Switching gears, we planted some apple trees near the fence line between our property and the neighbor’s. I was tending to the trees a couple of days ago when I had this odd feeling that I was being watched. I looked around and discovered that the neighbor’s six cows had wandered over to the fence and were standing there, motionless, staring at me intently. They were twenty feet away. Now I like to think that I’m a riveting and fascinating person and the natural center of attention in any situation, but those cows began to freak me out.
I understand that the entertainment options for a cow in a pasture are limited, but there was something creepy about the way those six cows were fixated on me. It was almost as if they wanted something. I kept waiting for them to hold up a sign to eat more chicken. The horrible thought occurred to me that maybe I represented something edible to them. What a scary vision: man-eating cows. Then I remembered that I dated a few during my college days.
As I drove the tractor back to the cabin, I looked back, and they were still there watching me. I don’t know if cows have facial expressions, but these cows appeared to be either sad and wistful or hungry and disappointed. Either way, I’m not getting near them from now on.
Thanksgiving. I had a lot to be thankful for this Thanksgiving. My family is healthy. I’m healthy, though a bit creaky at times. The move to north Georgia has been completed successfully, and retired life has been great so far. For the first time in a long time I do not wake up angry, tense, and dreading the day ahead. I’m having a ball.

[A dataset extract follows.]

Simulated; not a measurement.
{"formula": "Cd4Al6O12S", "space_group": "I-43m", "property": "quasiparticle band gap", "method": {"name": "G₀W₀ from r²SCAN, without phonons or spin–orbit coupling, but for the values that name the coupling", "program": "dft", "known_error": "In our tests on 25 oxides such as SnO₂, CaO and LaAlO₃, G₀W₀ from r²SCAN missed 12 measured band gaps by 0.4 eV on average, either way, and lay 0.3 above 13 edges of absorption."}, "notes": ["For the gap with spin–orbit coupling, each band edge is moved as the coupling moves it in r²SCAN.", "Excitons absorb light below this gap: by some tens of meV in a covalent semiconductor, by up to several tenths of an eV in an oxide, and by 1 to 4 eV where molecular ions or separate groups, such as NO₂⁻ or VO₄³⁻, hold them.", "The DFT code gives the quasiparticle levels, and our own scripts extrapolate them in plane waves and k-points and interpolate them onto a denser mesh of k-points."], "values": {"band_gap_eV": 5.41, "gap_type": "indirect, but nearly direct", "valence_top_at": "H", "conduction_bottom_at": "Γ", "least_direct_gap_eV": 5.45, "least_direct_gap_at": "Γ", "numerical_error_eV": 0.08, "quasiparticle_weight_at_valence_top": 0.78, "quasiparticle_weight_at_conduction_bottom": 0.84, "gap_between_the_same_states_in_r²SCAN_eV": 3.37, "gap_between_the_same_states_with_bare_exchange_eV": 12.0, "band_gap_with_spin_orbit_eV": 5.41, "least_direct_gap_with_spin_orbit_eV": 5.45}, "structure": {"cell": {"a": 8.843}, "sites": [["Cd", "8c", 0.1659, 0.1659, 0.1659], ["Al", "12d", 0.25, 0.5, 0], ["O", "24g", 0.1404, 0.1404, 0.4126], ["S", "2a", 0, 0, 0]], "relaxed_in": "r²SCAN", "starting_structure": "a calculated one from the Materials Project"}, "ground_state": {"method": "r²SCAN", "program": "dft", "energy_above_hull_meV_per_atom": 0, "band_gap_eV": 3.37, "magnetic_order": "none"}, "notes_on_the_results": {"notes": ["Other k-points, in another valley or along a flat band, lie so near an edge in energy that whether the gap is direct is too close to tell. Taken at face value, the valence band is about as high at P as at H.", "On 16 k-points, with the screening and the empty bands cut off at 100 eV, G₀W₀'s gap is an unconverged 4.95 eV. Extrapolating the mesh, from 8 and 16 points, changes that by −0.01 eV. Extrapolating the basis, by runs with harder PAW files and cutoffs of up to 260 eV on a coarser mesh, and by a remainder that is fitted to higher cutoffs in small cells, changes it by +0.47 eV. The numerical error is about ±0.08 eV, mostly from the basis.", "Spin–orbit coupling changes r²SCAN's gap by under 0.02 eV."]}, "run_times": {"this_property": ["G₀W₀@r²SCAN quasiparticle energies with their ground state, 5 runs (23 atoms): from 11 s (1 k-point, 873 bands, 100 eV screening cutoff) to 1.9 min (16 k-points, 873 bands, 100 eV screening cutoff) on 4 vCPUs (AMD EPYC), summing to 3.5 min.", "G₀W₀@r²SCAN quasiparticle energies with their ground state (23 atoms, 1 k-point, 3,403 bands, 260 eV screening cutoff): 39 s on 16 vCPUs (AMD EPYC).", "r²SCAN single point with band energies (23 atoms, 3×3×3 k-mesh, bands at 1 k-point): 9 s on 4 vCPUs (AMD EPYC).", "r²SCAN+SOC single point with band energies (23 atoms, 3×3×3 k-mesh, with a search for the band edges over many further k-points): 16 s on 16 vCPUs (AMD EPYC).", "Together these used 29 vCPU-minutes."]}}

We’ve made considerable progress on the homestead. Meredith has gotten the house organized, and I’ve brought order to the workshop. I’ve had a large pole shed built. I purchased a subsoiler and a cultivator for the tractor and a heavy duty rototiller and have used them successfully to help prepare a large garden plot. In the process I have learned the intricacies of a three point tractor hitch. We have planted apple trees and blueberry bushes. Raspberries, blackberries, and nut trees are soon to follow.
I’ve learned how to sharpen handsaws, chisels, and hand plane blades, and I’ve reconditioned a number of old saws and hand planes. I’ve signed up for cheese-making classes, and pretty soon I will be making my own cheese. Meredith is learning how to make wine thanks to the urging and example of two close friends. She is tracking down sources for pork so we can start experimenting with making our own bacon, smoked hams, and sausage. I have enrolled in the Georgia Master Gardner course.
I do not believe in fate. I believe that shit happens. Sometimes it’s good shit, and sometimes it’s bad shit. I believe that a person can influence whether he or she experiences more good shit than bad shit, but ultimately what happens to you in life is largely random. Bad shit happens to good people, and good shit happens to bad people. All things being equal, I suspect that in most cases a person’s good shit and bad shit even out over a lifetime, but I am aware that every time a coin is flipped, the odds are 50-50 that it will come up tails, even if it has come up heads the prior 100 times. There’s no guarantee that a string of bad luck will be followed by a string of good luck. Thus, I am truly grateful for being on the receiving end of so much good shit this year. And that, my friends, is Yacavone’s Good Shit/Bad Shit Theory of Life.